Here is a fascinating discussion I ran into at a history & current events message board I frequent:
Political ArchetypesThe OP takes this ideological chart:



...and plots the current American ideological alignment on it:
Since political attitudes will shift over time, and generally in reaction to previous generations, the relative weighting of the various political archetypes should change over time. The question is, in what way? (We already know the answer to the question of how long these shifts take -- this is after all the Fourth Turning website.)
It is my contention that, in order to maintain cohesion, a society will only conflict along a single axis at a time. Along a different axis, 90 degrees to that of the conflict, there will be a strong bias toward one side. For example, if the main conflicts are lower left versus upper right, then there will be a bias toward either the upper left or lower right with the remaining position being relegated to the political fringe. Sometimes the conflict axis could be orthogonal to the chart and sometimes diagonal.
Thus, at any given moment there is an "arc of respectability" among political opinions that stretches from one end of the chart to the other with a bend that curves toward the bias (and that bias defines the political center). This arc also has recently corresponded to what people generally mean when they talk about "left" versus "right."
Below is the chart as I think it has been oriented from the end of the last awakening <60s and 70s> to the present:
The arc of respectability stretches from the "radical" types that Mitchell identified to "theoconservatives" on the true right with a "communitarian" center. Libertarian types of various sorts are either eccentric liberals, curmudgeony conservatives or just plain fringe.
It is my contention that the arc rotates 45 degrees clockwise every social moment. (This would hard to prove, but I'll throw it out there nonetheless.) If so,
here is the chart from the end of the Depression Crisis until the start of the last Awakening:
This certainly explains the left-right axis of the political compass. It corresponds to the main conflict axis at the resolution of the last crisis.
And here is the chart as it will be at the end of the present Crisis:
You'll note that I also consider this Crisis politically similar to the Glorious Revolution Crisis, a not uncommon assertion of various "grand cycle" theories that have cropped up here from time to time.

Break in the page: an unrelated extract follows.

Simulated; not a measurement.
{"series": "added HX (2.8 per nm²), on a rearranged form of amorphous SiO₂ with OH", "what_changes": "the halogen X", "about": "These values are gathered from the members' own records, and the series may have further members that aren't given here. A pair of members is compared in the methods that have both. The methods disagree on it if two put it in opposite orders, each by more than any stated margin, and it's otherwise too close to tell if one is within that margin. Signs are counted likewise. A percentage is null where the mean size is within the margin. Agreement between methods doesn't show that they're right.", "quantities": [{"quantity": "the mean energy of HX(g) → HX(surface, split or whole), in eV", "methods_and_checks": ["r²SCAN+rVV10, on the lowest structures that a search on learned potentials and DFT's relaxations found. A mean or a change counts from the starting surface. RPBE, rev-vdW-DF2 and HSE06 are single points on the r²SCAN+rVV10 structures and lattice, and of those only rev-vdW-DF2 has dispersion. The cell keeps the untreated lattice, so a modified layer can be strained. Energies have no zero-point, thermal or spin–orbit terms, and none is a barrier. These values haven't been checked against measurements. The starting surface is a rearranged form, which a search with nothing added found below the surface as it was first made."], "members": [{"member": "F", "note": "Back bonds broken in the cell: 4. Added atoms that lie beneath a neighbour, other than H on N, O or a halogen: 1. Atoms that lie over 1.2 Å from the starting places that they best match: 3 Si (up to 3.2 Å). Still whole: 0 of the 4 HF. Formed, and still on the surface: 1 H₂O.", "r²SCAN+rVV10": -1.02, "RPBE": -0.58, "rev-vdW-DF2": -0.9, "HSE06": -0.83}, {"member": "Cl", "note": "Back bonds broken in the cell: 1. Added atoms that lie beneath a neighbour, other than H on N, O or a halogen: 0. Still whole: 1 of the 4 HCl. Formed, and still on the surface: 1 H₃O⁺.", "r²SCAN+rVV10": -0.56, "RPBE": -0.18, "rev-vdW-DF2": -0.51, "HSE06": -0.38}], "agreement": {"margin": 0.03, "all methods": {"on_each_member's_sign": {"agree": 2, "disagree": 0}, "on_each_pair's_order": {"agree": 1, "disagree": 0}}, "RPBE against r²SCAN+rVV10": {"on_each_member's_sign": {"agree": 2, "disagree": 0}, "on_each_pair's_order": {"agree": 1, "disagree": 0}, "mean_difference": 0.41, "mean_absolute_difference_as_percent_of_the_mean_size": 51.9, "mean_absolute_difference_in_changes_between_members_as_percent_of_their_mean_size": 13.0}, "rev-vdW-DF2 against r²SCAN+rVV10": {"on_each_member's_sign": {"agree": 2, "disagree": 0}, "on_each_pair's_order": {"agree": 1, "disagree": 0}, "mean_difference": 0.085, "mean_absolute_difference_as_percent_of_the_mean_size": 10.8, "mean_absolute_difference_in_changes_between_members_as_percent_of_their_mean_size": 15.2}, "HSE06 against r²SCAN+rVV10": {"on_each_member's_sign": {"agree": 2, "disagree": 0}, "on_each_pair's_order": {"agree": 1, "disagree": 0}, "mean_difference": 0.185, "mean_absolute_difference_as_percent_of_the_mean_size": 23.4, "mean_absolute_difference_in_changes_between_members_as_percent_of_their_mean_size": 2.2}}}, {"quantity": "the rise of the vacuum level over the slab's inside, in eV", "methods_and_checks": ["r²SCAN+rVV10, on the lowest structures that a search on learned potentials and DFT's relaxations found. A mean or a change counts from the starting surface. RPBE, rev-vdW-DF2 and HSE06 are single points on the r²SCAN+rVV10 structures and lattice, and of those only rev-vdW-DF2 has dispersion. The cell keeps the untreated lattice, so a modified layer can be strained. Energies have no zero-point, thermal or spin–orbit terms, and none is a barrier. These values haven't been checked against measurements. The starting surface is a rearranged form, which a search with nothing added found below the surface as it was first made. A rebuilt layer's shift of levels depends on the structure that its search ended in, which all the methods share. In 42 such layers a second search moved it by a mean 23% (0.23 eV) in r²SCAN+rVV10, and by up to 2 eV, with a change of sign. It moved only one of 30 plain overlayers' shifts."], "members": [{"member": "F", "r²SCAN+rVV10": 0.71, "RPBE": 0.68, "rev-vdW-DF2": 0.69, "HSE06": 0.72}, {"member": "Cl", "r²SCAN+rVV10": 0.72, "RPBE": 0.71, "rev-vdW-DF2": 0.7, "HSE06": 0.73}], "agreement": {"margin": 0.03, "all methods": {"on_each_member's_sign": {"agree": 2, "disagree": 0}, "on_each_pair's_order": {"agree": 0, "disagree": 0, "too_close_to_tell": 1}}, "RPBE against r²SCAN+rVV10": {"on_each_member's_sign": {"agree": 2, "disagree": 0}, "on_each_pair's_order": {"agree": 0, "disagree": 0, "too_close_to_tell": 1}, "mean_difference": -0.02, "mean_absolute_difference_as_percent_of_the_mean_size": 2.8, "mean_absolute_difference_in_changes_between_members_as_percent_of_their_mean_size": null}, "rev-vdW-DF2 against r²SCAN+rVV10": {"on_each_member's_sign": {"agree": 2, "disagree": 0}, "on_each_pair's_order": {"agree": 0, "disagree": 0, "too_close_to_tell": 1}, "mean_difference": -0.02, "mean_absolute_difference_as_percent_of_the_mean_size": 2.8, "mean_absolute_difference_in_changes_between_members_as_percent_of_their_mean_size": null}, "HSE06 against r²SCAN+rVV10": {"on_each_member's_sign": {"agree": 2, "disagree": 0}, "on_each_pair's_order": {"agree": 0, "disagree": 0, "too_close_to_tell": 1}, "mean_difference": 0.01, "mean_absolute_difference_as_percent_of_the_mean_size": 1.4, "mean_absolute_difference_in_changes_between_members_as_percent_of_their_mean_size": null}}}, {"quantity": "the energy to take off H₂O(g), in eV", "methods_and_checks": ["r²SCAN+rVV10. Each value is one local removal from the lowest structure that a search found, with ligands from within 5 Å. What stays behind was only relaxed, so a value is an upper bound, and can jump by several eV between members with the atom that was within reach and how well its hole heals. All the methods share those structures, so their agreement doesn't make such a jump a trend in etching. None has been checked against a measurement. RPBE, rev-vdW-DF2 and HSE06 are single points on the r²SCAN+rVV10 structures and lattice, and of those only rev-vdW-DF2 has dispersion. The cell keeps the untreated lattice, so a modified layer can be strained. Energies have no zero-point, thermal or spin–orbit terms, and none is a barrier."], "members": [{"member": "F", "note": "Bonds cut: 1 Si–O and 1 O–H. It had 1 of its 2 ligands, and took 1 from other atoms.", "r²SCAN+rVV10": 0.58, "RPBE": 0.11, "rev-vdW-DF2": 0.48, "HSE06": 0.43}, {"member": "Cl", "note": "Bonds cut: 1 Si–O and 1 O–H. It had 1 of its 2 ligands, and took 1 from other atoms.", "r²SCAN+rVV10": 1.15, "RPBE": 0.49, "rev-vdW-DF2": 1.05, "HSE06": 0.84}], "agreement": {"margin": 0.03, "all methods": {"on_each_member's_sign": {"agree": 2, "disagree": 0}, "on_each_pair's_order": {"agree": 1, "disagree": 0}}, "RPBE against r²SCAN+rVV10": {"on_each_member's_sign": {"agree": 2, "disagree": 0}, "on_each_pair's_order": {"agree": 1, "disagree": 0}, "mean_difference": -0.565, "mean_absolute_difference_as_percent_of_the_mean_size": 65.3, "mean_absolute_difference_in_changes_between_members_as_percent_of_their_mean_size": 33.3}, "rev-vdW-DF2 against r²SCAN+rVV10": {"on_each_member's_sign": {"agree": 2, "disagree": 0}, "on_each_pair's_order": {"agree": 1, "disagree": 0}, "mean_difference": -0.1, "mean_absolute_difference_as_percent_of_the_mean_size": 11.6, "mean_absolute_difference_in_changes_between_members_as_percent_of_their_mean_size": 0.0}, "HSE06 against r²SCAN+rVV10": {"on_each_member's_sign": {"agree": 2, "disagree": 0}, "on_each_pair's_order": {"agree": 1, "disagree": 0}, "mean_difference": -0.23, "mean_absolute_difference_as_percent_of_the_mean_size": 26.6, "mean_absolute_difference_in_changes_between_members_as_percent_of_their_mean_size": 28.1}}}]}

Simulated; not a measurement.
{"material": "amorphous Ta₅₈Pb₃₆Nb₆ oxide", "nominal_atomic_percent": {"Nb": 2.03, "O": 66.22, "Pb": 12.16, "Ta": 19.59}, "how_its_cells_were_made": "The learned potential PET-MAD-S 1.6 cooled 6 melts of about 102 atoms (starting temperature 4200 to 4500 K) at 91 to 99 K/ps, with its pressure corrected to DFT's, to 45% of their starting temperature, and then to 300 K in a few ps. VASP, in r²SCAN+rVV10 without spin, then relaxed each glass's atoms and volume at 0 K. Springs kept the hot anions from pairing. So fast a quench leaves more disorder than a real glass has, and the composition may really crystallise or unmix.", "cell": "Number 6 of 6. One cell's values scatter about the glass's.", "atoms_in_the_cell": {"Nb": 2, "O": 67, "Pb": 12, "Ta": 20}, "structure": {"method": "A learned potential's quench, last relaxed in r²SCAN+rVV10 by our DFT code.", "cubic_cell_side_angstrom": 11.577, "positions_angstrom": {"Nb": [[6.1, 2.3, 6.45], [1.85, 6.89, 8.44]], "O": [[9.15, 1.0, 8.33], [10.26, 4.72, 4.8], [6.25, 1.6, 8.27], [5.52, 9.7, 7.89], [11.51, 6.42, 3.47], [3.1, 6.59, 6.79], [6.5, 1.71, 11.15], [1.89, 0.28, 5.66], [6.97, 11.23, 9.39], [4.76, 10.91, 10.5], [9.43, 8.1, 4.42], [6.32, 5.91, 9.24], [0.43, 2.69, 4.5], [3.79, 8.89, 5.81], [6.86, 4.76, 0.1], [6.57, 7.53, 0.83], [3.17, 10.69, 8.39], [7.96, 3.37, 9.45], [8.99, 0.9, 11.07], [5.23, 0.16, 1.43], [11.06, 5.52, 11.22], [6.79, 4.04, 6.19], [7.98, 9.17, 2.45], [5.49, 7.18, 3.81], [2.11, 4.09, 2.79], [0.06, 6.25, 8.01], [4.47, 3.44, 7.29], [10.12, 8.35, 9.2], [10.04, 11.14, 1.99], [10.6, 1.65, 6.26], [0.78, 2.05, 1.39], [1.84, 10.47, 2.04], [11.53, 9.46, 3.66], [5.86, 7.01, 6.49], [8.66, 6.16, 2.25], [8.61, 10.1, 7.2], [1.06, 7.28, 10.1], [0.82, 10.37, 9.69], [8.79, 6.73, 10.95], [2.93, 0.78, 0.65], [2.61, 5.09, 8.58], [10.24, 8.32, 1.59], [9.3, 5.55, 8.78], [11.1, 2.71, 10.7], [1.23, 3.5, 7.28], [5.27, 2.04, 4.77], [4.31, 5.09, 5.23], [4.25, 9.25, 1.85], [4.03, 6.41, 1.31], [8.09, 5.99, 5.12], [8.36, 9.5, 11.36], [6.34, 4.71, 3.36], [7.75, 1.35, 6.09], [4.61, 0.61, 6.74], [4.08, 1.49, 9.58], [3.03, 1.4, 3.12], [3.58, 7.87, 8.97], [2.76, 2.62, 5.61], [9.36, 10.99, 4.7], [1.32, 8.65, 7.52], [1.92, 4.02, 0.16], [11.13, 10.72, 6.96], [4.09, 10.95, 4.06], [10.93, 4.12, 2.17], [1.12, 1.01, 8.03], [1.63, 5.11, 5.24], [4.25, 2.95, 0.68]], "Pb": [[2.94, 7.07, 4.59], [0.4, 0.27, 3.3], [9.26, 3.99, 6.79], [2.9, 9.46, 10.57], [1.94, 2.74, 9.42], [7.78, 3.93, 1.95], [11.17, 0.39, 11.35], [7.7, 9.06, 9.06], [10.49, 8.53, 6.79], [0.85, 8.13, 2.04], [4.54, 5.08, 11.06], [7.74, 11.37, 1.12]], "Ta": [[0.91, 1.91, 6.29], [5.1, 11.49, 8.62], [4.71, 1.19, 11.38], [3.69, 0.95, 5.09], [0.48, 4.45, 3.88], [4.59, 8.14, 7.22], [6.18, 5.6, 4.97], [7.87, 1.44, 9.65], [9.68, 9.76, 3.3], [9.29, 0.15, 6.58], [3.06, 4.44, 6.66], [1.29, 10.6, 7.96], [5.17, 7.62, 2.02], [10.65, 6.66, 9.66], [0.05, 3.9, 0.42], [8.51, 8.01, 0.87], [9.55, 6.34, 3.88], [3.6, 11.08, 2.23], [7.74, 5.21, 10.03], [2.55, 2.65, 1.66]]}}, "density": {"method": "The volume that VASP's r²SCAN+rVV10 gave after the learned potential's quench.", "known_error": "It was 4% from the measured density (root mean square) in 45 oxide glasses and dense films.", "g_per_cm3": 7.88}, "thermal_conductivity": {"method": "Calculated by the harmonic theory of Allen and Feldman, in r²SCAN+rVV10 without spin, by our plane-wave PAW DFT code. That relaxed the cell's atoms again at its volume, to 0.003 eV/Å, and found its force constants by perturbation theory, at 500 eV and Γ. They were interpolated to 4×4×4 wavevectors, with the long-ranged forces of the Born charges. A mode's diffusivity sums its couplings to the others by the heat flux, and we gave that sum's delta function a Gaussian's standard deviation of 0.96 meV, which is four spacings of the lower half of the modes. The modes have Bose–Einstein statistics, and the structure is frozen at every temperature. Anharmonicity, the long free paths of sound waves, any electrons' heat and a film's interfaces are left out.", "known_error": "It usually reads low, and it failed its check on films. For about 55 bulk oxide glasses at room temperature, it gave a median 0.8 of the measured value, and 0.65 to 1.1 for eight in ten. About a quarter of those were measured as diffusivities, which we multiplied by our own heat capacities. For 19 oxide and nitride films the median was 0.8 too, but that range was 0.5 to 1.6, and it predicted the changes between one laboratory's films no better than assuming none. In–Zn and In–Ga–Zn oxides read 0.45 to 0.75, and no oxide of Hf or Zr could be checked. Other temperatures are nearly unchecked, and the cold values can be much lower still, as Si₃N₄'s was at 100 K.", "at_300_k_w_per_m_k": 0.557, "along_x_y_and_z_at_300_k_w_per_m_k": [0.583, 0.586, 0.503], "by_temperature_w_per_m_k": {"100 K": 0.289, "150 K": 0.39, "200 K": 0.464, "250 K": 0.518, "300 K": 0.557, "400 K": 0.606, "500 K": 0.634, "600 K": 0.651}}, "dielectric_response": {"method": "Perturbation theory in r²SCAN+rVV10 by our DFT code, on a shifted 2×2×2 mesh, with the ions' part from the harmonic modes at Γ. One soft mode can dominate that part in a cell.", "known_error": "These weren't themselves checked against measurements. In 356 oxide cells both constants were a median 2% above those of a method in VASP, whose static constant erred by about 25% against measured oxides. That one was 1.6 to 1.8 times too high for five of nine films with much La or Zr, and only 0.4 to 0.6 of the four highest measured constants, those of Nb₂O₅, SrTa₂O₆, LaLuO₃ and a bismuth borate.", "electronic_dielectric_constant": 4.54, "static_dielectric_constant": 26.4, "mean_born_charges_e": {"Nb": 6.19, "O": -2.56, "Pb": 3.17, "Ta": 6.05}}, "run_times": ["r²SCAN+rVV10 relaxation, perturbation theory with a field and Allen–Feldman sums in our DFT code (101 atoms): 699 s on 16 vCPUs (AMD EPYC)."]}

Basically, according to the poster's hypothesis the political center takes a 45-degree clockwise shift every 40 years. The last shift occurred during the 60s and 70s, and
a new shift is starting now that will make our side the political center over the next 20 years with DLCers and Neocons to one side of us and the Naderites, Left-Libertarians, and Anarchists on the other, the Paleo-conservatives like ol' Pat Buchanan will be marginalized as "fringe" while the Religious Right will be relegated to the status of curmudgeony relics.
My historical analysis:
The Puritans were not unlike the Boomers in many ways. They were fierce critics of the legitimacy of "authority", with the authority being that of the Monarchy and the Church of England. The Glorious Generation brought this to completion with the Glorious Revolution and the supremacy of Parliament.
with the legitimacy of Authority vanquished the Great Awakening Generation (Ben Franklin's and Sam Adam's generation) brought the necessity of the Old Rules and the "stogy" elders defending them into question (Ben Franklin famously called Cotton Mather a "bore"). Many, inspired by Newtonian physics, religious motivations, or both declared that society operated too by "natural laws", that people could rule themselves without complex rules. The Republican Generation (Jefferson, Hamilton, Madison) brought this to completion in the American Revolution.
The Transcendentals (Lincoln's, Emerson's, and Thoreau's Generation), disoriented by the lack of rules to guide them, searched for some authority or principle to guide them. For many it was a Personal God (in contrast to the Deist God of the Enlightenment), for others it was The Nation as expressed in the deification of the Founders. For a growing number of secular urban elites and middle class it was the novel faith of Science, Technology, and Progress. The Gilded Generation (Grant, McKinley, Twain) brought this to completion during the Civil War and the Gilded Age.
The Missionary Generation (of William Jennings Bryan and FDR) faith in these Authorities and Principles lead them to create a complex system of rules around these Authorities and Principles to channel society towards Utopia. The contrast to the Awakeners is stark. The GIs brought this to completion during the Depression and WW2 as the generation that thought one could build one's way to Utopia.
The Boomers, like the Puritans before them, attacked the legitimacy of Authority, in this case it was Science, Technology, Progress, Organized Religion, and Nationalism. The Millennials will bring this to completion
If this hypothesis is correct then the GOP may die over the next 20 years and the Democratic party will split into 2 parties.